Scavenging of gold during metamorphic devolatilization is a widely accepted model for fluid and metal sourcing in orogenic gold deposits. In order to further constrain this process and quantify the capacity of autogenous fluids to release metals from pelites, we investigated the behaviors of S, Au, As, Cu, Pb, and Zn during pelite metamorphic devolatilization using thermodynamic modeling within the Al–As–Au–Cl–Cu–Fe–H–K–Mg–Na–O–Pb–S–Si–Ti–Zn system over a P–T range of 350–650 °C and 0.8–5 kbar.The model revealed that S, Au and base metals are predominantly released via partitioning into the fluid phase during reactions that liberate H2O: the dehydration of chlorite and muscovite, and to a lesser extent, the replacement of pyrite by pyrrhotite. Negligible sulfur is liberated during the pyrite–pyrrhotite transition, because the excess sulfur reacts with Fe in chlorite and muscovite to form pyrrhotite. The sulfidation of chlorite/muscovite releases water, so that a significant amount of Au can be liberated from S-rich pelites at the pyrite to pyrrhotite transition: up to 0.5 ppb Au (as a proportion of bulk rock) can be stripped from a pelite containing 1 wt.% sulfur, whereas only trace amounts of base metals can be mobilized under these conditions.

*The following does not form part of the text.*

Computed values

Within DFT-PBEsol, CdSn4Se5 (space group I4) is found to have a cell length a of 9.307 Å and a lattice constant c of 5.916 Å. Within DFT (r2SCAN), Al7P2As5 (space group Cm) is found to have a cell length a of 17.32 Å, a cell parameter along the b axis of 3.974 Å and a lattice constant c of 9.733 Å. In the lab, Ba3Ge4 (Cmmm) shows a = 11.799, b = 12.21, c = 12.097 Å (diffraction, on the paper's own axes). Within DFT-PBEsol, Ba3Ge4 (space group No. 65) is found to have a cell length a of 11.66 Å, a cell parameter along the b axis of 12.12 Å and a lattice constant c of 12.03 Å. Zr3Co2Au (space group No. 123) was studied in DFT-PBEsol, where its cell length a equals 3.112 Å and its lattice constant c equals 10.32 Å. Within DFT (r2SCAN), a Zn-for-Ga substitution (Zn_Ga) in half-Heusler LiGaSi (1 of 16 replaced) is found to have a cell length a of 5.823 Å, a doped-site bond distance d_avg, averaged over the 8 nearest neighbours of 2.466 Å and a relative variation of the volume per atom of -0.388 %. A La-for-Hf substitution (La_Hf) in HfSi2C3 (space group No. 44) (1 of 9 replaced) was studied in DFT (r2SCAN), where its cell length a equals 3.216 Å, its cell parameter along the b axis equals 9.960 Å, its lattice constant c equals 4.554 Å, its doped-site bond distance d_avg, averaged over the 4 nearest neighbours equals 2.403 Å and its relative variation of the volume per atom equals 1.153 %. In the lab, K2AuSb (Cmcm) shows a = 10.459 Å (powder diffraction, on the paper's own axes). Within DFT (r2SCAN), K2AuSb (space group No. 63) is found to have a cell length a of 10.47 Å, a cell parameter along the b axis of 7.896 Å and a lattice constant c of 6.576 Å. Sc2PtSn (space group No. 123) was studied in DFT (r2SCAN), where its cell length a equals 3.296 Å, its lattice constant c equals 7.500 Å, its ρ_calc equals 8.231 g/cc, its average nearest-neighbour interatomic distance equals 2.920 Å and its minimum atomic pair distance r_min equals 2.842 Å.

Chlorite dehydration is the most important process in metal extraction; up to 2 ppb Au, 1.5 ppm Cu, 1 ppm Pb and 2 ppm Zn (as proportions of bulk rock) can be extracted from a pelite by autogenous fluids upon crossing the greenschist–amphibolite facies boundary. In comparison, an average pelite contains ∼3 ppb Au, indicating that most Au within an average pelite can be scavenged as a result of the breakdown of chlorite.Prograde metamorphism is an efficient mechanism for generating Au-bearing ore fluids: most Au can be extracted during chlorite dehydration from a source rock of average pelitic composition. In contrast, only a small portion of base metals can be released in autogenous fluids, and therefore only minor enrichment in base metals is expected within large orogenic gold deposits in metamorphic terrains, which is consistent with observations globally.